16. The Ecstatic by Victor Lavalle
There are still groups that are wink-wink-nod-nod “OK” to knock, even in the most progressive circles. One is the obese, another is the mentally ill, particularly sufferers of schizophrenia. Three-hundred-and-fifteen-pound Anthony James, funnier, smarter, in certain ways saner than most characters in recent memory, probably did more to combat the fear and ignorance directed at these two groups than even the best public awareness campaign could hope for.
17. What Is the What: The Autobiography of Valentino Achak Deng by Dave Eggers
It’s shockingly easy to block out the once-again-ongoing struggle in Sudan, and the Lost Boys created by it. The conflict is too confusing and too sad. We don’t know who the good guys are, and we can’t comprehend the enormity. We want to turn away in self-protective horror. But What Is the What is told with such humor, intelligence, and liveliness that it becomes not only bearable but unavoidable to look with open eyes at Valentino Achak Deng and, through him, thousands more.
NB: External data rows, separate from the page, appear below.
formula & symmetry & case & theory & result \\
\hline
Ba$_{2}$Ge$_{6}$O$_{13}$ & C2/m, monoclinic & - & ML-GW (G0W0 from r2SCAN) & estimated energy band gap 5.2 eV \\
Mg3Ge2ZrN6 & C2/m & (20-1) surface, from the bulk band edges & ML-HSE & ionization potential 5.2 eV \\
# Surrogate-model predictions for known or invented materials (not first-principles results)

Calculations on amorphous Zr63La23Hf14 oxide with ML-r²SCAN+rVV10 (remark: a learned potential made the glass) yield a density of 6.2 g/cm³.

A: LiMg0.5Cd0.5P has an ML-estimated band-gap energy of 1.94 eV.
# Properties predicted by machine learning for real and hypothetical materials (not calculations)

[ML-r2SCAN+rVV10] BaSnO3(100) (Pm-3m) deposited on ErNiSb(110) (F-43m), lattice match 2 (remark: this method failed a lab check): work of separation = 2.13 J/m2
[ML-r²SCAN] Sn3CuMn2 (Cmmm): elastic shear modulus = 42.3 GPa
[ML-r2SCAN+rVV10] PbZrO3(100) (Pbam) deposited on Nb2O5(100) (C2/c) (remark: this method failed a lab check): work of separation = 0.81 J/m2
[ML-RPBE] Ga2Pd5Hf (I4/mmm), (105) surface plane: ΔE_CO* (RPBE) = -0.99 eV
[ML-r2SCAN+rVV10 with HSE06 band edges] matlockite-type LaOCl(001) covered by Pd(111): n-type barrier height = 2.24 eV
[ML-r2SCAN+rVV10 with HSE06 band edges] Ti(10-10)/HfSe2 monolayer junction (remark: this method failed a lab check): n-type barrier height = 0.37 eV
[ML-r²SCAN] ordered Ba2In0.75Ga0.25N2 (P63/mmc): elastic shear modulus = 24.3 GPa
[ML-r²SCAN] Mg2B2O5 (P1), (101) surface, from the bulk band edges: VBM depth below vacuum = 6.80 eV
[ML-r²SCAN] Rb2GaMoO8P (Ibca) (remark: without LO-TO splitting): ω_max(Γ) = 1116 cm⁻¹
[ML-HSE06] Ca2CrTaO6 (P4/mmm): predicted band gap = 2.96 eV
[ML-r2SCAN+rVV10] non-crystalline aluminum silicon titanium oxide (Al0.55Si0.34Ti0.11O1.725) (remark: a learned potential made the glass): Young's modulus of elasticity = 108 GPa
[ML-r²SCAN] ZrGa2 in contact with GaN(10-10): areal energy density of the interface = 1.10 J/m2
[ML-r²SCAN] Pt16Ru2CoIn3Y4 (R-3m): formation energy = -0.70 eV/atom
[ML-r²SCAN] SnIn2O5 (Pnma) (remark: without LO-TO splitting): ω_max(Γ) = 763 cm⁻¹
[ML-r2SCAN+rVV10 with HSE06 band edges] P213 PtAl(100) on P63/mmc InGaO3(0001) (remark: this method failed a lab check): n-type barrier height = -0.13 eV
[ML-r²SCAN] Ca2K3SbO6 (C2/m): incompressibility = 82 GPa
[ML-r²SCAN] amorphous Zr53As25Zn15Si7 oxide (remark: a learned potential made the glass): total dielectric constant (electronic + ionic) = 15.9
[ML-r2SCAN+rVV10] OsPd3WCl2O6 (C2/m): predicted band gap = 0.16 eV
[ML-HSE06] Tc3La2O9 (P-3c1): predicted band gap = 2.76 eV
[ML-r²SCAN] Rh2PbIn (R-3m), (0001) surface plane: specific surface energy = 0.79 J/m2
[ML-r²SCAN] GaIr2Sc4 (R-3m): incompressibility = 117 GPa
[ML-HSE06+SOC] AlAs/Cd0.4375Mg0.5625S0.0625Se0.9375 on InP(001) (remark: this method failed a lab check): VBM of AlAs relative to Cd0.4375Mg0.5625S0.0625Se0.9375 = 1.05 eV
[ML-r2SCAN with HSE06 band edges] ordered Ga0.5Al1.5O3 (R-3), substitutional Bi on the Al site (remark: further charges may be stable): trap level Et − Ev (0/-) = 6.03 eV
[ML-HSE06 on a learned potential's paths] MoTe2 (Cmce), vacancy-mediated Te self-diffusion, path: the easiest: barrier height for migration = 1.22 eV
GaAs<sub>0.8125</sub>Sb<sub>0.1875</sub>–AlAs heterointerface on a (001) GaAs<sub>0.25</sub>P<sub>0.75</sub> substrate by ML-HSE06 with spin–orbit coupling (remark: this method failed a lab check) → valence band offset of the first layer with respect to the second layer 0.9 eV
In0.9375Al0.0625As0.875Sb0.125/In0.3125Al0.6875As0.5625Sb0.4375 on GaSb(001) by ML-HSE06 with spin–orbit coupling (remark: this method failed a lab check) → valence band offset of the first layer with respect to the second layer 0.0 eV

18. We Are All Completely Beside Ourselves by Karen Joy Fowler
I thought this was hands down the best novel of 2013, and don’t understand how it didn’t win every prize there was to win. It’s a shame, given that I’m certain it didn’t get its due, that I’m not going to give it its due here either. But to tell you how it obliterates the vulgarity of exclusiveness is to ruin a surprise as enjoyable as any I’ve ever encountered in a novel. I will just say that if, on this Martin Luther King Jr. Day, you’re looking for a work of fiction to expand the bounds of your compassion, challenge your biases, and generally make you exult in what the right words in the right order can accomplish, then you cannot go wrong with this one.